(YOUR ASSIGNMENT)
Scan the records that follow, and whenever a line has the word "ordering", copy it.

Stored data entries:

● ● ● ● ●

Simulation summary

Q: What does DFT-r2SCAN give for In2Ga9Al in #123?
A: The formation energy per atom is 0.11 eV/atom.

Task: estimate the DFT-r2SCAN result for ErFe6Ga6 in Immm.
Answer: formation energy per atom -0.28 eV/atom

Q: What does DFT-r2SCAN give for Zr3PtAu2Al3 in #189?
A: The formation energy per atom is -0.89 eV/atom.

Q: What does r2SCAN+rVV10 give for La6OsI10 in #2?
A: The formation energy per atom is -1.52 eV/atom.

Q: What does DFT-r2SCAN give for La4RuPd in #15?
A: The formation energy per atom is -0.41 eV/atom.

Q: What does DFT-r2SCAN give for Ca2PdScO6 in #14?
A: The formation energy per atom is -2.41 eV/atom.

Q: What does r2SCAN+rVV10 give for Cs2IrCl6 in #225?
A: The formation energy per atom is -1.55 eV/atom.

Task: estimate the DFT-r2SCAN result for YSc6Hf2 in #187.
Answer: formation energy per atom 0.07 eV/atom

Q: What does DFT-r2SCAN give for RhPt3In2 in #26?
A: The formation energy per atom is -0.42 eV/atom.

Q: What does DFT-r2SCAN give for K3CuO2 in P41212?
A: The formation energy per atom is -1.19 eV/atom.

Q: What does r2SCAN+rVV10 give for CaSn2Bi in #123?
A: The formation energy per atom is -0.40 eV/atom.

Q: What does r2SCAN+rVV10 give for CuHgPaTe3 in #11?
A: The formation energy per atom is -0.51 eV/atom.

Q: What does r2SCAN+rVV10 give for C8H20N14Ni in #2?
A: The formation energy per atom is -0.06 eV/atom.

Task: estimate the DFT-r2SCAN result for Ti4Al in #74.
Answer: formation energy per atom -0.19 eV/atom

Q: What does r2SCAN+rVV10 give for TiVBi in #139?
A: The formation energy per atom is -0.06 eV/atom.

Q: What does r2SCAN+rVV10 give for Ag(BF4)2 in C2/m?
A: The formation energy per atom is -2.58 eV/atom.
| Crystal | Space group | Theory | Result |
|---|---|---|---|
| Ag₂CaLi₂P₂ | R3̄m | r2SCAN | lattice constant a 4.318 Å; lattice constant c 22.73 Å; density 4.501 g/cm³; mean distance to the nearest neighbour 2.606 Å; shortest distance between two atoms 2.511 Å |
| PtHf₂Se₄Te₂ | Cm | r2SCAN+rVV10 | volume 26 Å³/atom |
crystal  symmetry  case  functional  remark  result
RbMnCl3  #127  FM configuration  LDA  -  V/N 23.5 Å^3/atom
Ti6Ge2Pt  P-62m  on the lattice of Ti6Ge2Si  r2SCAN-L  -  density of states N(E) averaged over approximately EF ± 0.2 eV 1.286 states/eV per atom
Na3BrI2  Cc  P1 order with 56% unlike pairs  HSE06  doubtful: it includes the strain energy of another functional's geometry  energy relative to the Imm2 ordering -0.589 meV atom⁻¹
Mg2AgAlTe4  #121  -1.5% equibiaxial strain in (100)  vdW-DF-cx  -  CBM effective mass 0.15 m0
NbMoCu2Al4  #5  -  r2SCAN+SOC  -  V/N 14.6 Å^3/atom
AuC6F5  #63  -  r2SCAN+D3(BJ)  -  enthalpy of formation -0.68 eV per atom
VO  #186  -  r2SCAN+SOC  -  density of states N(E) averaged over approximately EF ± 0.4 eV 1.017 states/eV per atom; ΔE relative to R-3m 27.90 meV atom⁻¹
Mn3Pt5  P4/mmm  -  PBEsol  not the ground state  elastic stiffness coefficient c13 176.3 GPa; elastic stiffness coefficient c33 270.7 GPa; elastic stiffness coefficient c44 96.05 GPa; maximum local spin moment 3.586 Bohr magnetons; Poisson's ratio (Voigt–Reuss–Hill average) 0.343; longitudinal wave speed cL in a polycrystal 4.229 km/s
ScGe3  #63  -  MACE-MPA-0 (machine-learned potential)  -  enthalpy of formation -0.40 eV per atom
SrMg2Ti2O7  #8  Cm configuration, 50% heteroatomic pairs  PBEsol  doubtful: it relaxed to a cell whose proportions differ from the given one's by over 8%  enthalpy of formation -2.93 eV per atom
Ba2NiCu3Si2  #156  -  PBEsol  without LO-TO splitting  highest phonon wavenumber at q = 0 (without LO–TO splitting) 340 cm^-1
Hg2CdSTe2  #119  at the lattice parameters of Hg2ZnSTe2  HSE12  -  computed smallest valence-to-conduction band gap at the same k-point 0.945 eV
VSn2  #181  -  PBEsol+DMFT  -  largest lasting magnetic moment of any d shell in the paramagnetic regime 0.803 Bohr magnetons; largest instantaneous d-shell magnetic moment 2.181 Bohr magnetons; QP mass enhancement 1.742
LaZnGa2  #63  -  MACE-MPA-0 (machine-learned potential)  without LO-TO splitting  highest phonon wavenumber at q = 0 (without LO–TO splitting) 217 cm^-1
Li8SnPbO8  Amm2  -  GW (G0W0 from r2SCAN)  -  computed smallest valence-to-conduction band gap at the same k-point 4.136 eV
LaYNi4Si4  #65  -  PBEsol  -  minimum optical phonon frequency ω_min at the Γ point (imaginary modes negative) 114.1 cm^-1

{"formula": "RhAg7", "sg": "Fm-3m", "xc": "DFT-HSE06", "enthalpy of formation [eV per atom]": 0.09}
DFT results

Within r²SCAN+U, CaMn3O12V4 [C2/m, no. 12] is found to have a field gradient Vzz (Ca) of -0.54 ×10²¹ V/m², a field gradient's asymmetry (Ca) of 0.58, a quadrupole coupling size (Ca) of 0.533 MHz and a highest NQR line (Ca) of 0.110 MHz.
As2La6Sb3Te [C2/m, no. 12] was studied in r²SCAN+rVV10, where its resistivity times mean free path along worst axis equals 60.5 ×10⁻¹⁶ Ω m².
Within r2SCAN, CaCo4Sn12 [Im-3, no. 204] is found to have a calculated band gap with spin-orbit coupling of 0.00 eV.
Within r2SCAN, KLiS3Ti [C2/c, no. 15] is found to have an energy of formation of -1.58 eV/atom.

| Crystal | Case | lab value | Theory | Remark | Highest-frequency Γ mode without LO–TO splitting [cm⁻¹] |
|---|---|---|---|---|---|
| zinc-blende mercury selenide | under biaxial strain of +2% in the (110) plane | unstrained HgSe (F-43m): highest zone-centre phonon 132 cm⁻¹ (far-infrared reflectivity) | r2SCAN | without LO-TO splitting | 112 |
DFT results

ordered BiSbSe1.5Te1.5 (R-3m, no. 166), R-3m ordering, 20% unlike pairs by r2SCAN+D3(BJ) => energy relative to the R-3m order with 0% unlike pairs 6.595 meV/atom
We ran GGA-PBEsol on rock-salt lead monotelluride (+3.6% uniaxial strain along [111]) (remark: doubtful) and found that its ⟨ε_∞⟩ is 29.82 and its isotropically averaged refractive index n(λ → ∞) is 5.461. Experiment gives unstrained PbTe (Fm-3m) a refractive index of 5.66 (at 10000 nm, 300 K). Experiment gives unstrained PbTe (rock-salt, Fm-3m) an electronic permittivity of 32.6.
We ran r²SCAN on CsRbI2 [P-6m2] and found that its ⟨ε_∞⟩ is 2.646, its isotropically averaged refractive index n(λ → ∞) is 1.627 and its signed birefringence (n_ε − n_ω) is 0.043.
We ran r2SCAN+D3(BJ)-ATM on Ba3Sc4O9 [R-3] and found that its ⟨ε_∞⟩ is 4.325, its isotropically averaged refractive index n(λ → ∞) is 2.080 and its signed birefringence (n_ε − n_ω) is 0.056.
When LiScAlBiO6 [R3] (-1.5% uniaxial strain along [1-100]) is calculated with SOGGA, the ⟨ε_∞⟩ is 5.168 and the isotropically averaged refractive index n(λ → ∞) is 2.273.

● ● ● ● ●

(WRITTEN SOLUTION)
Na3BrI2  Cc  P1 order with 56% unlike pairs  HSE06  doubtful: it includes the strain energy of another functional's geometry  energy relative to the Imm2 ordering -0.589 meV atom⁻¹
ordered BiSbSe1.5Te1.5 (R-3m, no. 166), R-3m ordering, 20% unlike pairs by r2SCAN+D3(BJ) => energy relative to the R-3m order with 0% unlike pairs 6.595 meV/atom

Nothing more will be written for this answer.